READING PASSAGE Block Start
Evangelicals, fundamentalists, moderates, conservatives, liberals -- among Baptists in the South, these are labels that carry heavy baggage. And they still carry the power to stir emotions.
"Given that Southern Baptists have been in an identity crisis for the last quarter of a century, which is what all the fighting was about in the Southern Baptist Convention, it's not surprising that Baylor would be getting it from all sides," says Hankins, who researches evangelical church history. "If Baptists don't know quite who they are, then how do they know what a Baptist university is supposed to look like?"
When asked what he thinks faculty fear most at Baylor, Provost Jeffrey says "fundamentalism." But he admits that it's very hard to get an accurate read on what the word means. "For some, it's just someone who believes, or someone who cares a lot about the Bible. For others, it's just someone who's part of the old Southern Baptist world," he says, adding that often it's used as a "hate term."
"By fundamentalism, most who use the term don't mean any one thing. Most of them mean, however, that which takes the University back toward Christianity and away from the secular enlightenment model for higher learning," he says.
Christianity, as Hankins points out, has become a fairly well-defined theological movement over the course of two millennia. "Baptists have always believed predominantly that Scripture defines what Baptists are or what Christianity is."
In the past century, though, that's become problematic. "I think it's something that has to be defined because you now have so many voices saying being a Christian is what anyone decides it is. That's not been Baylor's historic way."
READING PASSAGE Block End
> DIRECTIONS
List the five labels that, according to the passage about Baptists and Baylor, carry heavy baggage among Baptists in the South.
RECORDS Block Start
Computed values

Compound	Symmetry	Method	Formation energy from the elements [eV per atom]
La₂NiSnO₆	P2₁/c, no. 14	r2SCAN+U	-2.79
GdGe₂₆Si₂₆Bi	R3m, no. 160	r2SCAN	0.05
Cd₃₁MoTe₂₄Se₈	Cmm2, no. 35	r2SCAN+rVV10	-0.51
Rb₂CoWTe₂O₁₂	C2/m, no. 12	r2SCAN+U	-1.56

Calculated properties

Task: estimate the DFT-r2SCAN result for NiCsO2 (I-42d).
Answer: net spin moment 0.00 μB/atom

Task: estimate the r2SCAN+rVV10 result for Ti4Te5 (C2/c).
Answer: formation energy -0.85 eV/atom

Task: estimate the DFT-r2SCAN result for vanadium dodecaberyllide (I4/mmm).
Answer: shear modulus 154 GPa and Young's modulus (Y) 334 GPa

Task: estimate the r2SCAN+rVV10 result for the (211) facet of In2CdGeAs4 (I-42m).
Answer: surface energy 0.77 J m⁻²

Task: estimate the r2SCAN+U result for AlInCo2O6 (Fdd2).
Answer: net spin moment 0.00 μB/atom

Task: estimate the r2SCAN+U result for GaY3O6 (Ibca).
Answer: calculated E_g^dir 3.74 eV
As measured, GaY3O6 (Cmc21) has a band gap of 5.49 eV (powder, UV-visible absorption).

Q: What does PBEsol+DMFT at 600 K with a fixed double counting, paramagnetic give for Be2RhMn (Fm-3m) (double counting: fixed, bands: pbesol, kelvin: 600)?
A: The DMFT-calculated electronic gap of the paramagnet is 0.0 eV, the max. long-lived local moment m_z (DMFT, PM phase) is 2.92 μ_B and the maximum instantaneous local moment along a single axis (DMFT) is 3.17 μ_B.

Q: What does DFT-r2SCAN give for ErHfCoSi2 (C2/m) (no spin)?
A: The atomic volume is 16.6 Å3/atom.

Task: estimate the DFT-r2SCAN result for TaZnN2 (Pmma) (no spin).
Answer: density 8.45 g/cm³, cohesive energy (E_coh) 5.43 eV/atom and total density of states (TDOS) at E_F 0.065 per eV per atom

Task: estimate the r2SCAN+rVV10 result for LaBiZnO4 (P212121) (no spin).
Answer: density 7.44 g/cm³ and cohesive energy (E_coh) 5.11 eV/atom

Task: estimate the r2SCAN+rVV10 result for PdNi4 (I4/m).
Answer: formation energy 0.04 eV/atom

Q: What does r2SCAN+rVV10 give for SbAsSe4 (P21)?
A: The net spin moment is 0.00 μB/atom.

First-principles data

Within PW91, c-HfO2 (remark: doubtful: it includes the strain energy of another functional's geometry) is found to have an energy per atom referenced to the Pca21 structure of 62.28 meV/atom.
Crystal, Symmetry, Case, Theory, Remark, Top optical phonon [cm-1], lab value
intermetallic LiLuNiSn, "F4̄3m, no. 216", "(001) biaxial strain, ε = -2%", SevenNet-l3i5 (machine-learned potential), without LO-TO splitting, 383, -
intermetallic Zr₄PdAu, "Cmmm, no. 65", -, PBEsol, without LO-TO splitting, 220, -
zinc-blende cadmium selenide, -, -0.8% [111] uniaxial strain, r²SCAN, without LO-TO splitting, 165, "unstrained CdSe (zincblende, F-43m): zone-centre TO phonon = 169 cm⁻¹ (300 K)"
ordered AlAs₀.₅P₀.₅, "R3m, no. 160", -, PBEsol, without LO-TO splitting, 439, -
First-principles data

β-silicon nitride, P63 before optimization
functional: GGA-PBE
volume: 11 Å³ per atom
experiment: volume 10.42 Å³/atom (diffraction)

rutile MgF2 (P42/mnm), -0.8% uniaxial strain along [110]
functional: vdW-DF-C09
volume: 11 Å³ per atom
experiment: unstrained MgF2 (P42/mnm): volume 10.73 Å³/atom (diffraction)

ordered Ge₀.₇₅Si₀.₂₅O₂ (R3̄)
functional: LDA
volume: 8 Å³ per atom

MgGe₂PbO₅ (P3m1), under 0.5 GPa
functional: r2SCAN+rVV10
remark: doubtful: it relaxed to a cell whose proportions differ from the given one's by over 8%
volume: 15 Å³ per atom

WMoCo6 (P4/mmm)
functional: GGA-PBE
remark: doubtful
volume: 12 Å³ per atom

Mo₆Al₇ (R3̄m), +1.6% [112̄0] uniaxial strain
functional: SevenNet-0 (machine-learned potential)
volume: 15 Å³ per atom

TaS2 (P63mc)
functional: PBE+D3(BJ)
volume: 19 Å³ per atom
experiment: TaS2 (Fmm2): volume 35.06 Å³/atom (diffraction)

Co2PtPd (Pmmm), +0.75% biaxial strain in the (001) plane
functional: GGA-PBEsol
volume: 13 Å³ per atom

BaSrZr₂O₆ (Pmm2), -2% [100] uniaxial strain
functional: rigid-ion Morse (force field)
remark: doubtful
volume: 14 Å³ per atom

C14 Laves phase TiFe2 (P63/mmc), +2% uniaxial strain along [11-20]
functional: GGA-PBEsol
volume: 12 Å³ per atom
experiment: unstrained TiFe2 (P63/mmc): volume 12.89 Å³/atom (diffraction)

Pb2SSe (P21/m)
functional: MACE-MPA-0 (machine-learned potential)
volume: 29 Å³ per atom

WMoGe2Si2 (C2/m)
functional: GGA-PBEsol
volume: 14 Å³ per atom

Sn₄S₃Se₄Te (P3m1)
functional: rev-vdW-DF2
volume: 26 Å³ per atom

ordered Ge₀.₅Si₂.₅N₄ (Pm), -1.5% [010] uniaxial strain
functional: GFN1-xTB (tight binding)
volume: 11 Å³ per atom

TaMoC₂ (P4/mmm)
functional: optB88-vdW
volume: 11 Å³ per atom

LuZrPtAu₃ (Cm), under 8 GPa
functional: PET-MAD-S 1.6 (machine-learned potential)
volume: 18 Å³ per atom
RECORDS Block End
> RESPONSE FOR THIS EXERCISE
Evangelicals, fundamentalists, moderates, conservatives, liberals